Retirement benefits can be a substantial asset up for division in the context of a divorce action. The same is true in the case of military retirement benefits. There is a certain time requirement for service in order to be eligible for military retirement. Once this threshold is reached, a spouse is then entitled to their share of the military retirement benefits no matter how insignificant. Under the ten year rule, where the parties have been married for 10 years and the service member has accumulated 10 years of service, DFAS (Defense Finance and Accounting Services) can pay the spouse directly. When the ten year rule has not been met, the spouse can still receive a portion of the military retirement benefits however the service member will be responsible to pay the spouse themselves. A court can only award a division of a military pension if it has jurisdiction over the service member via residence, domicile or consent.

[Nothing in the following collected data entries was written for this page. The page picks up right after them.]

Simulation summary

Calculations on Bi substituting for W in NbWCN (Pmm2) (25% Bi) with PW91 yield a density of electronic states g(E) within roughly 0.4 eV on either side of the Fermi level of 0.267 states/eV per atom.
With PBEsol, we obtain for Mo₄Re (C2/m) a density of electronic states g(E) within roughly 0.2 eV on either side of the Fermi level of 0.828 states/eV per atom.
With PBEsol, we obtain for the Ta₂As₃P (010) surface (Cm) (6.7 Å slab) a work function Φ of 4.64 eV.
Calculations on the Pt₂Ga₃ (0001) surface (P3̄m1) (5.2 Å slab) with PBEsol yield a γ_surf of 1.15 J/m².
In experiments on bulk InGaP2 (phase not stated), the band gap is 1.86 eV (lattice-matched to GaAs; varies with ordering). Calculations on the InGaP₂ (112̄0) surface (P3m1) (6.0 Å slab) with LAK yield a computed band gap of 1.53 eV.
With PBE+D3(BJ), we obtain for TaSSe (P2₁/m) a ΔH_f of -0.97 eV/atom.
With WC, we obtain for a neutral Se-site vacancy (VSe) (site 2 of 3) in a sheet of diantimony triselenide (Sb₂Se₃) (simulation box of 30 atoms) a VBM depth below vacuum of 5.01 eV.
Calculations on Mg3ZnCd2Te6 (P31m) with PBEsol yield a bulk elastic modulus of 40 GPa.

As of January 2018, the framework for military retirement benefits is changing. All new service members will automatically be enrolled into the blended retirement system which is a combination of the traditional military pension as well as a Thrift Savings Plan. Members with up to twelve years of service can elect to switch to the new blended retirement system. There is a new continuation pay option between years eight and twelve of service contingent on an additional three years of service and a new lump sum payment option. The new rules will also freeze members pay grade as of the time of divorce for use in calculating the marital portion of the pension. This will have the effect of reducing the share to the spouse.

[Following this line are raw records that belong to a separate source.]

First-principles data

| Compound | Symmetry | Functional | Result | measured |
|---|---|---|---|---|
| calcite-type BCrO3 | - | r2SCANh | largest atomic moment 2.47 μB; magnetisation 0.00 T; lead of parallel spins over the best other order -2 meV per magnetic atom | - |
| CrVCl4 | P2/m | r2SCAN+U | largest atomic moment 3.48 μB; magnetisation 0.00 T; lead of parallel spins over the best other order -8 meV per magnetic atom | - |
| LiMnO2 | No. 2 | r2SCAN+U+rVV10 | largest atomic moment 3.22 μB; magnetisation 0.00 T; lead of parallel spins over the best other order -69 meV per magnetic atom | LiMnO2 (Pmmn): ordered moment = 3.69 μB (for Mn, at 11 K, by neutron diffraction, on a powder) |
| Cs3CoO3(O2) | P-1 | r2SCAN+U | largest atomic moment 2.84 μB; magnetisation 0.00 T; lead of parallel spins over the best other order -153.1 meV per magnetic atom | - |
| CrTcI7 | P42/m | r2SCAN+rVV10 | largest atomic moment 3.06 μB; magnetisation 0.00 T; lead of parallel spins over the best other order -63 meV per magnetic atom | - |
| NaSrFe2O6 | P4/mmm | r2SCAN | largest atomic moment 2.89 μB; magnetisation 0.84 T; size of the spin polarisation at Fermi level 42 %; lead of parallel spins over the best other order 47.1 meV per magnetic atom | - |
| 4H-MnO3Sr | No. 194 | r2SCAN+U | largest atomic moment 2.51 μB; magnetisation 0.00 T; lead of parallel spins over the best other order -68 meV per magnetic atom | MnO3Sr (cubic, Pm-3m): ordered moment = 2.6 μB (for Mn, 77 K) |
| CrF5FrRa | No. 47 | r2SCAN+U+rVV10 | largest atomic moment 3.12 μB; magnetisation 0.00 T; lead of parallel spins over the best other order -19 meV per magnetic atom | - |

Pensions are often one of the assets up for division in a divorce. The marital portion of a pension plan may be divided amongst the parties. The marital portion of a plan would be the portion that accrued from the date of marriage through the date of separation. In some cases, the entire pension will be marital depending on the timing of the marriage alongside the start date of the pension plan. The marital portion will also include investment experience on the marital portion that accrues post-separation. It will not include contributions by the employee made post-separation. Parties can divide the marital portion of the plan by way of percentage or fixed dollar amount.

It is useful to get a pension valuation completed to identify the lump sum marital value of a pension. This can be particularly useful if the intent of the parties is to offset the value of the pension with other assets. For example, if Husband has a pension worth $200,000 and Wife wants to keep the house with equity of $200,000, the parties may agree Husband keeps the entire pension and Wife keeps the house as an equitable distribution. To arrive at the lump sum value of the marital portion of a pension, a coverture fraction calculation needs to be completed to account for the total years of marriage in the context of the total years of contribution to the plan applied to the total benefit available. The valuation also accounts for interest and mortality factors to arrive at the present value. An expert can be retained to complete this valuation.